The verdicts brought to a close a trial in which prosecutors laid out a complex case against Mr. Kilpatrick and his co-defendants — including his father, Bernard, and a city contractor, Bobby W. Ferguson — arguing that they had used the mayor’s office to enrich themselves for years through shakedowns, kickbacks and bid-rigging schemes.
The jury found Mr. Kilpatrick guilty of some 22 of the 30 charges against him, including the most serious charges, that of racketeering and extortion, which each have a maximum sentence of 20 years. The former mayor was also found guilty of mail fraud.
The remaining charges were returned with no decisions from a hung jury or as not guilty verdicts.
After the verdicts were read, Mr. Kilpatrick shook his head, muttered and looked at his lawyer.

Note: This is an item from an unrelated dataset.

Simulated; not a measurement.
{"formula": "Sr4Tl2N", "space_group": "I4_1/amd", "property": "electric field gradients and quadrupole couplings", "method": {"name": "r²SCAN", "program": "dft", "known_error": "In our tests on 74 crystals, 83 quadrupole couplings of various elements lay typically 10% from the measured ones, and within 25% four times in five, though small ones can be far off."}, "notes": ["The gradients are for atoms at rest. Vzz is the tensor's principal value of largest size. A coupling is the size of eQVzz/h, for the isotope's tabulated quadrupole moment Q (Stone, IAEA, INDC(NDS)-0833, 2021). A site's number counts its element's sites in the structure's order.", "Spin–orbit coupling is left out, which can move the gradients at and beside Tl. In our tests it moved some heavy elements' by next to nothing, and Bi's in Bi₂Se₃ by over half.", "We haven't compared a gradient at Tl with measurement, so the known error doesn't cover it."], "caution": "Some of these results are doubtful; see the notes after them.", "values": {"sites": {"Sr1": {"Vzz_1e21_V_per_m2": -19.0, "asymmetry": 0.02, "isotope": "87Sr", "quadrupole_coupling_size_MHz": 140, "highest_NQR_line_MHz": 23.4}, "Sr2": {"Vzz_1e21_V_per_m2": -8.65, "asymmetry": 0.18, "isotope": "87Sr", "quadrupole_coupling_size_MHz": 63.8, "highest_NQR_line_MHz": 10.6}, "Tl": {"Vzz_1e21_V_per_m2": -15.2, "asymmetry": 0.18}, "N": {"Vzz_1e21_V_per_m2": -0.64, "asymmetry": 0.0, "Vzz_axis": "along c (towards a neighbouring Sr)", "isotope": "14N", "quadrupole_coupling_size_MHz": 0.318, "highest_NQR_line_MHz": 0.239}}}, "structure": {"origin_choice": 2, "cell": {"a": 5.242, "c": 30.538}, "sites": [["Sr", "8e", 0, 0.25, 0.1255], ["Sr", "8e", 0, 0.25, 0.7924], ["Tl", "8e", 0, 0.25, 0.286], ["N", "4a", 0, 0.75, 0.125]], "relaxed_in": "r²SCAN", "starting_structure": "a calculated one, made by putting other elements into a structure from the Materials Project or the Crystallography Open Database and relaxing it with the learned potential PET-OMat"}, "ground_state": {"method": "r²SCAN", "program": "dft", "energy_above_hull_meV_per_atom": 0, "magnetic_order": "none"}, "notes_on_the_results": {"notes": ["By Löwdin's projections, N's p orbital along the axis of Vzz holds 1.42 electrons, and the two across it 1.41 each on average. These counts move charge from anions to cations, so they compare only between sites with like neighbours, and to about 0.03 electron. In our tests an imbalance of under 0.2 electron followed the gradient poorly.", "At Sr1, Sr2 and Tl, a coarser mesh of k-points may change the gradient by up to a quarter, or by 0.04 × 10²¹ V/m² where it is small."]}, "run_times": {"this_property": ["r²SCAN single point with electric field gradients (14 atoms, 576 k-points): 11 s on 16 vCPUs (Intel Xeon).", "r²SCAN single point with electric field gradients (14 atoms, 200 k-points): 22 s on 4 vCPUs (Intel Xeon).", "r²SCAN single point (14 atoms, 200 k-points, spin-polarised): 51 s on 16 vCPUs (Intel Xeon).", "Together these used 18 vCPU-minutes."]}}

Mr. Ferguson, who faced 11 counts, was found guilty of racketeering, bribery and extortion, with at least one not guilty verdict on an extortion charge.
The former mayor’s father was convicted on a charge of filing a false tax return.
Elected mayor of Detroit in 2001, the youngest person, at 31, to hold that position in the city’s history, Mr. Kilpatrick was seen by many as a future star of the Democratic Party, destined to lift Detroit out of economic hardship and then rise himself through the ranks of national politics.